Every time period, or epoch, the stochastic gradient descent algorithm will repeat a certain set of steps in order to find the best weights.

- Start with some initial value for the weights
- Keep updating weights that we know will reduce the cost function
- Stop when we have reached the minimum error on our dataset

Gradient Descent requires a differentiable algorithm, because when we come to finding the minimum value, we do this by calculating the gradient of our current position and then deciding which direction to move to get to our gradient of 0. We know that the point at which the gradient of our error function is equal to 0 is the minimum point on the curve, as the diagrams below show.

The algorithm we iterate over, step 2 of our gradient descent algorithm, takes our current weight and subtracts from it the differentiated cost function multiplied by what is called a learning rate, the size of which determines how quickly we converge to or diverge from the minimum value. I have an explanation in greater detail on the process of gradient descent in my article on Linear Regression.

## Over and Underfitting

**Overfitting** and **Underfitting** are two of the most important concepts of machine learning, because they can help give you an idea of whether your ML algorithm is capable of its true purpose, being unleashed to the world and encountering new unseen data.

Mathematically, overfitting is defined as the situation where the accuracy on your training data is greater than the accuracy on your testing data. Underfitting is generally defined as poor performance on both the training and testing side.

So what do these two actually tell us about our model? Well, in the case of overfitting, we can essentially infer that our model does not generalise well to unseen data. It has taken the training data and instead of finding these complex, sophisticated relationships we are looking for, it has built a rigid framework based on the observed behaviour, taking the training data as gospel. This model doesn’t have any predictive power, because it has attached itself too strongly to the initial data it was provided, instead of trying to generalise and adapt to slightly different datasets.

In the case of underfitting, we find the opposite, that our model has not attached itself to the data at all. Similar to before, the model has been unable to find strong relationships, but in this case, it has generated loose rules to provide crude estimations of the data, rather than anything concrete. An underfit model will therefore also perform poorly on training data because of its lack of understanding of the relationships between the variables.

Avoiding underfitting is generally more straightforward than its counterpart, because general belief is that an underfit model is one that isn’t complex enough. We can avoid underfitting by adding layers, neurons or features to our model or increasing the training time.

Some of the methods used to avoid overfititng are simply the direct opposites of avoiding underfitting. We can remove some features, particularly those that are correlated with others already present in the dataset or that have very little correlation with our output. Stopping the model earlier also ensures that we capture a more general model, instead of allowing it to over-analyse our data.
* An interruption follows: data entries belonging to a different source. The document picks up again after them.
O 6.412 9.069 1.273
O 11.874 12.634 1.281
O 6.456 16.367 1.271
O 11.923 19.829 1.317
Te 4.876 14.875 2.783
Pr 0.507 3.753 2.871
Te 2.664 6.113 2.866
Pr 5.519 7.365 2.863
Te 3.475 9.787 2.869
Te 9.619 9.988 2.866
Pr 0.607 10.893 2.865
Pr 6.638 11.059 2.87
Te 2.561 13.535 2.872
Te 8.571 13.596 2.862
Pr 11.505 14.517 2.87
Te 9.729 17.162 2.867
O 0.343 9.016 4.463
O 6.41 9.064 4.461
O 11.877 12.636 4.455
O 5.693 12.49 4.565
O 1.727 11.303 5.397
O 10.503 14.865 5.411
O 4.389 7.699 5.465
O 7.827 11.278 5.472
Si 0.713 5.384 5.741
Y 8.46 8.986 5.737
Y 9.818 12.554 5.734
Si 11.493 16.123 5.739
Y 2.358 8.999 5.792
Si 5.385 8.965 5.75
Si 6.8 12.518 5.77
Y 3.773 12.56 5.814
O 1.707 6.649 6.046
O 10.518 10.229 6.049
O 4.383 10.215 6.094
O 7.778 13.8 6.067
O 0.339 8.876 7.021
O 6.439 8.886 7.022
O 11.869 12.479 7.016
O 5.78 12.463 7.086
Pr 0.634 6.955 8.607
Pr 5.477 10.543 8.613
Te 8.633 11.542 8.622
Te 3.615 7.886 8.684

Te in place of one Pr atom (O64Pr15Si16Te17Y16, charge +3), loosely relaxed in r2SCAN:
128
Lattice="0 7.1744 -11.4764 0 7.1744 11.4764 12.203 7.1744 0" pbc="T T T"
Te 3.617 10.316 -8.61
Pr 6.849 11.008 -8.597
Te 8.689 13.744 -8.609
Pr 11.637 14.541 -8.609
O 11.914 12.652 -7.076
O 0.329 9.085 -7.04
O 6.468 9.222 -6.995
O 5.806 12.68 -7.021
O 4.382 7.801 -6.207
O 7.887 11.386 -6.108
O 10.515 14.913 -6.095
O 1.725 11.283 -6.015
Si 0.732 5.386 -5.771
Si 5.411 9.023 -5.772
Y 8.453 9.034 -5.688
Y 3.774 12.616 -5.654
Si 6.85 12.602 -5.748
Y 9.854 12.65 -5.699
Si 11.489 16.172 -5.747
Y 2.359 9.081 -5.616
O 1.704 6.661 -5.457
O 10.529 10.219 -5.448
O 4.408 10.258 -5.371
O 7.809 13.879 -5.4
O 0.33 8.907 -4.466
O 6.426 8.865 -4.47
O 5.805 12.48 -4.47
O 11.878 12.478 -4.502
Te 2.497 4.308 -2.888
Pr 0.651 6.956 -2.905
Pr 6.772 6.968 -2.861
Te 3.612 7.879 -2.941
Te 9.718 7.91 -2.867
Pr 5.46 10.549 -2.908
Pr 11.551 10.542 -2.921
Te 2.499 11.485 -2.86
Te 8.628 11.51 -2.944
Pr 6.772 14.141 -2.879
Te 9.719 15.085 -2.87
Pr 11.56 17.717 -2.821
O 5.791 12.478 -1.364
O 0.329 1.731 -1.275
O 5.806 5.297 -1.272
O 0.324 8.848 -1.281
O 6.411 8.898 -1.308
O 11.899 12.47 -1.324
O 6.433 16.055 -1.274
O 11.88 19.66 -1.244
O 4.398 3.082 -0.371
O 4.361 10.22 -0.35
O 1.723 6.64 -0.329
O 7.805 6.704 -0.343
O 10.502 10.264 -0.3
O 1.715 13.83 -0.278
O 7.785 13.823 -0.263
O 10.535 17.396 -0.295
Y 9.841 12.625 -0.203
Y 2.342 1.919 -0.127
Y 3.776 5.445 -0.088
Y 2.343 8.989 -0.083
Y 8.424 9.052 -0.088
Y 3.761 12.536 -0.118
Y 8.465 16.22 -0.058
Si 0.734 5.372 -0.036
Si 6.851 5.423 0.006
Si 5.358 8.962 -0.033
Si 11.484 8.999 0.004
Si 6.81 12.52 -0.047
Si 0.731 12.562 0.028
Si 11.481 16.098 0.003
Si 5.426 16.224 0.021
Y 9.854 19.833 -0.049
O 7.836 11.273 0.17
O 1.721 4.108 0.271
O 4.372 7.693 0.253
O 1.701 11.286 0.344
O 10.476 14.847 0.317
O 10.51 7.742 0.355
O 7.894 18.559 0.362
O 4.42 14.983 0.521
O 5.696 12.488 1.152
O 11.907 12.619 1.248
O 0.327 1.912 1.296
O 5.809 5.497 1.28
O 0.333 8.977 1.278
O 6.371 9.066 1.259
O 6.471 16.411 1.254
O 11.91 19.828 1.33
Te 4.838 14.906 2.784
Pr 0.544 3.771 2.87
Te 2.669 6.1 2.869
Pr 5.512 7.355 2.863
Te 3.379 9.7 2.867
Te 9.367 9.92 2.867
Pr 0.526 10.858 2.864
Pr 6.35 10.999 2.873
Te 8.975 12.748 2.862
Te 2.636 13.434 2.873
Pr 11.622 14.458 2.872
Te 9.616 16.875 2.866
O 0.335 8.984 4.458
O 6.37 9.061 4.474
O 11.908 12.616 4.488
O 5.703 12.504 4.573
O 1.711 11.295 5.384
O 10.483 14.844 5.415
O 4.364 7.697 5.492
O 7.832 11.274 5.557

In some cases, overfitting may occur due to a model’s over-reliance on a certain set of weights, or path in our neural network. The model may have found, during training, that a certain set of weights in a section of our neural network provide a very strong correlation with the output, but this is more a coincidence than the discovery of an actual relationship. If this occurs, then when presented with testing data, the model will not be able to deliver the same level of accuracy.

Our solution here is to introduce the concept of **dropout**. The concept behind dropout is to essentially to exclude a section of the network every step of our training process. This will help us generate weights that are more even across the entire network and ensure that our model is not too reliant on any one subsection.